The question, of course, is not whether more meaningful statistics could exist (they surely could), but what they might be. An analogy that I’ve used before is that whereas the linear and event-driven nature of sports like baseball lends itself well to Sabermetric measures grounded in simple arithmetic; the much more fluid, dynamic and, yes, uncertain, nature of football requires measures grounded in a type of quantum theory.
And given that I never took Math 21 (or whatever it is called now), that’s as far as I’ve ever gotten.
Great post. I wonder how much progress has been made in the statistical analysis of football by companies who retain a proprietary stake in such information, and who sell it on to managers. Meanwhile, the rest of us are left with corner counts, journos’ arbitrary marks out of ten and Actim’s magic numbers.
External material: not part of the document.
At the ML-r²SCAN+rVV10 level, orthorhombic AgYSrTeSe2 (Cmcm) shows a bulk modulus (K) of 43 GPa. At the ML-DFT (r2SCAN) level, trigonal Al8PdSc3 (P3m1) shows a bulk modulus (K) of 99 GPa. According to ML-DFT (r2SCAN), orthorhombic Ni8Cu4Ca9 (Immm) has a bulk modulus (K) of 56 GPa. At the ML-DFT (r2SCAN) level, tetragonal CuBeO2 (P4/mmm) shows a bulk modulus (K) of 181 GPa. According to ML-DFT (r2SCAN), cubic InCuCoHf (F-43m) has a bulk modulus (K) of 137 GPa. At the ML-DFT (r2SCAN) level, monoclinic W3ScYSe2O16 (C2/c) shows a bulk modulus (K) of 57 GPa. According to ML-DFT (r2SCAN), orthorhombic Sn4IrRuMg2 (Amm2) has a bulk modulus (K) of 98 GPa. At the ML-r²SCAN+rVV10 level, monoclinic C14H10O6Np (C2/m) shows a bulk modulus (K) of 13 GPa. According to ML-DFT (r2SCAN), tetragonal Pt2Rh4Sr (I4/mmm) has a bulk modulus (K) of 182 GPa. At the ML-r²SCAN+rVV10 level, Ga4SnBi2Te (I-42m) shows a bulk modulus (K) of 46 GPa. At the ML-DFT (r2SCAN) level, orthorhombic LiClO2 (Cmcm) shows a bulk modulus (K) of 29 GPa. At the ML-DFT (r2SCAN) level, cubic CdAu2Nd2 (Pm-3m) shows a bulk modulus (K) of 76 GPa. At the ML-DFT (r2SCAN) level, monoclinic Zr3AlBi3O12 (Pc) shows a bulk modulus (K) of 113 GPa. According to ML-DFT (r2SCAN), rhombohedral Co3Cr3Si2 (R3m) has a bulk modulus (K) of 195 GPa. According to ML-DFT (r2SCAN), ErMn2Si2 (I4/mmm) has a bulk modulus (K) of 118 GPa. At the ML-DFT (r2SCAN) level, tetragonal SnCoCa (I-4) shows a bulk modulus (K) of 50 GPa. According to ML-DFT (r2SCAN), orthorhombic PtScCa (Pnma) has a bulk modulus (K) of 66 GPa. At the ML-DFT (r2SCAN) level, tetragonal FeTaNb6 (P4/mmm) shows a bulk modulus (K) of 170 GPa. At the ML-DFT (r2SCAN) level, triclinic Cu3Ga2Al14Sc3Zr2 (P1) shows a bulk modulus (K) of 102 GPa. According to ML-DFT (r2SCAN), Ca8Mg2Pt (C2/m) has a bulk modulus (K) of 24 GPa. At the ML-DFT (r2SCAN) level, triclinic Re2KCs3N6 (P-1) shows a bulk modulus (K) of 29 GPa. According to ML-DFT (r2SCAN), HfScAlZn9Fe4 (Cmc21) has a bulk modulus (K) of 110 GPa. At the ML-DFT (r2SCAN) level, tetragonal GaIrNiHf (I-4m2) shows a bulk modulus (K) of 204 GPa. According to ML-DFT (r2SCAN), tetragonal InAu4Ba2Si3 (P-4m2) has a bulk modulus (K) of 79 GPa. At the ML-DFT (r2SCAN) level, orthorhombic AgLa3N2 (Pmmn) shows a bulk modulus (K) of 69 GPa. According to ML-DFT (r2SCAN), orthorhombic MnGeTe (Pbca) has a bulk modulus (K) of 54 GPa. According to ML-r²SCAN+U, orthorhombic Ga5CoSr (P212121) has a bulk modulus (K) of 71 GPa. According to ML-DFT (r2SCAN), rhombohedral Ir3Ni4 (R3) has a bulk modulus (K) of 269 GPa. According to ML-DFT (r2SCAN), monoclinic AgBa8N2 (C2/m) has a bulk modulus (K) of 9 GPa. According to ML-DFT (r2SCAN), tetragonal Ta4Ge6Mo2W9 (P-4m2) has a bulk modulus (K) of 254 GPa. At the ML-DFT (r2SCAN) level, tetragonal Zn2AuYGe (I4mm) shows a bulk modulus (K) of 98 GPa. According to ML-r²SCAN+U, tetragonal V21Li9O40 (I-4) has a bulk modulus (K) of 150 GPa.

If this is so, I think that even if someone does come up with some decent ways to measure the game and allows them to come into the public domain, they might be given short shrift by a soccer public who have been brought up on the idea that stats are practically useless in football — an idea reinforced by the inadequacy of the hitherto available stats.
Going a bit off track here, but game statistics are certainly interesting to consider in a cross-sport sort of way. At one extreme, you have baseball, a game so readily quantifiable that generations of analysts are comfortable with the notion of assigning an “error” when the expected doesn’t happen and which can almost literally be mathematically recreated from its list of statistics, as though it were the sort of plain-text computer code that creates a 3D image of Woody the Cowboy when run through the computer.
At the other, you have soccer, which has defied any attempt to make a decent set of objective statistics from which different people would draw similar conclusions. I love the fact that one of the most “cherished” of soccer statistics is a gymnastics-like numerical representation of subjective judging.
In between, you have a game like basketball, with its soccer-like fluidity combined with a fundamental task — scoring — that is so relatively easy and common that it is fairly easily discussed statistically, though not with the certainty of baseball’s proclamations of numerical certainty. You also have American football, which thrives on a steady diet of statistics that rival baseball for quantity, but so many of which are fundamentally flawed in that they fail to consider the complex interplay of the units (i.e. players) of ritualized land-war that is American football.
I realize I’ve gone absolutely nowhere with this comment, but oh well; I’ve enjoyed thinking about the subject.
So many interesting questions around the subject of statistics in soccer. I’ve been meaning for a long time to do a Stats Week here to explore the topic and finally conduct the interview I’ve been planning with my brilliant brother-in-law who writes for Baseball Prospectus (basically the Bible of Sabermetric analysis in baseball) on the question of applying statistical models to fluid sports. They seem to have had a lot of success with their Basketball Prospectus spinoff, and I’ve been curious whether the approach would have any application in football.
Two questions: Does anyone know what happened to that proprietary soccer-stats system Billy Beane was supposed to be working on with the guy from Leeds University? Billy Beane is the general manager of the Oakland A’s in Major League Baseball (also a hardcore Tottenham fan) who pioneered a revolution in bringing statistical analysis to the task of building a team. The ownership group of the A’s also owns the San Jose Earthquakes, and a few months ago Beane was reportedly collaborating with Leeds University Business School Professor Bill Gerrard to devise a series of new statistical categories for soccer. But I haven’t heard if it’s gone anywhere.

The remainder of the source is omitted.